Wednesday, April 1, 2026
morning thought
I went to 1 Nephi, though I can completed it, and thought that I had a craving for Isaiah, so I listened to chapter 21 and instantly, I thought about the word pastor and how I knew that it was pastor, but in listening, alone I might hear pasture (later the word Pasture is used) and be confused, also I was determined to understand who "I" is and typically "I" always refers to the savior, but at this time I was thinking first of Joseph in Egypt and how he had himself from his brothers. Well, Joseph is a shadow of Jesus, so perhaps it is talking about Jesus, but then it say that he will be an instrument in making known things unto the lost tribes of Israel in helping them know who they are and that this is no small thing.

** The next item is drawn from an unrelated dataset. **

With r²SCAN, we obtain for chromium(III) sulfide [R-3c] (transition: Curie) an energy of disordered spins above the order of 41 meV per spin, a share of their size that disordered spins keep of 96 % and a change of pressure as the spins disorder of -0.5 GPa. Calculations on rhombohedral Y2Fe17 [R-3m] (transition: Curie) with r²SCAN yield an energy of disordered spins above the order of 298 meV per spin, a share of their size that disordered spins keep of 93 % and a change of pressure as the spins disorder of -1.5 GPa. With r²SCAN, we obtain for Ba2MnTeO6 [Fm-3m] (transition: Néel) an energy of disordered spins above the order of 6 meV per spin, a share of their size that disordered spins keep of 100 % and a change of pressure as the spins disorder of 0.0 GPa. With r²SCAN, we obtain for iron telluride [P4_2/mmc] (transition: Néel) an energy of disordered spins above the order of 23 meV per spin, a share of their size that disordered spins keep of 101 % and a change of pressure as the spins disorder of 0.7 GPa. Calculations on Co2Mn2OS3 [C2] (transition: Curie) with r²SCAN yield an energy of disordered spins above the order of 85 meV per spin, a share of their size that disordered spins keep of 101 % and a change of pressure as the spins disorder of 1.4 GPa. Calculations on FeO(OH) [P1] (transition: Curie) with r²SCAN yield an energy of disordered spins above the order of 59 meV per spin, a share of their size that disordered spins keep of 100 % and a change of pressure as the spins disorder of 0.3 GPa. Calculations on CuCrF6 [P2/c] (transition: Néel) with r²SCAN yield an energy of disordered spins above the order of 78 meV per spin, a share of their size that disordered spins keep of 102 % and a change of pressure as the spins disorder of 0.5 GPa. Calculations on tetragonal triiron boride [I-4] (transition: Curie) with r²SCAN yield an energy of disordered spins above the order of 240 meV per spin, a share of their size that disordered spins keep of 92 % and a change of pressure as the spins disorder of -1.3 GPa. Calculations on A-site-ordered perovskite Cu3Mn4ThO12 (transition: Curie) with r²SCAN yield an energy of disordered spins above the order of 304 meV per spin, a share of their size that disordered spins keep of 93 % and a change of pressure as the spins disorder of -1.5 GPa. Calculations on MnRuAs [P-62m] (transition: Curie) with r²SCAN yield an energy of disordered spins above the order of 114 meV per spin, a share of their size that disordered spins keep of 99 % and a change of pressure as the spins disorder of 0.2 GPa. Calculations on Th2Co15Cu2 [R-3m] (transition: Curie) with r²SCAN yield an energy of disordered spins above the order of 228 meV per spin, a share of their size that disordered spins keep of 86 % and a change of pressure as the spins disorder of 0.3 GPa. With r²SCAN, we obtain for YMn6GaGe5 [P-6m2] (transition: Néel) an energy of disordered spins above the order of 85 meV per spin, a share of their size that disordered spins keep of 103 % and a change of pressure as the spins disorder of 1.7 GPa. Calculations on Mn3IrC [Pm-3m] (transition: Néel) with r²SCAN yield an energy of disordered spins above the order of 59 meV per spin, a share of their size that disordered spins keep of 102 % and a change of pressure as the spins disorder of 2.4 GPa. With r²SCAN, we obtain for Ca2ReTcO6 [P2_1/c] (transition: Curie) an energy of disordered spins above the order of 142 meV per spin, a share of their size that disordered spins keep of 106 % and a change of pressure as the spins disorder of 1.4 GPa. With GGA-PBE, we obtain for Fe6ZnInH2 [Fm-3m] (transition: Curie) an energy of disordered spins above the order of 189 meV per spin, a share of their size that disordered spins keep of 93 % and a change of pressure as the spins disorder of 0.2 GPa. Calculations on manganese ferrite [R3m] (transition: Curie) with r²SCAN yield an energy of disordered spins above the order of 162 meV per spin, a share of their size that disordered spins keep of 101 % and a change of pressure as the spins disorder of 2.2 GPa.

So, I decided it was Joseph Smith, and this was the first thought I had today. The second was that I messed up. I ought to be praying not trying to unravel scriptures. My dad was right, he somehow always knows and prepares my way of thinking so that I focus on and notice that correct things. Last time we visited he was talking about how cunning and thoughtful the new generations are, spotting easter eggs here and there, they always twist things and look beyond the mark...missing what matters most. I think that is exactly what the savior got so stinking mad at the news for, and why I gave Mary my Icelandic water to drink, to see a natural reaction. To a thing not being what it appeared to be (it was actually vinegar)she was likewise very upset. That's what I did in thinking about trying to unravel scriptures with my first thoughts instead of praying and communicating with my Father in Heaven...that matters most (building a solid relationship - desiring that above all else).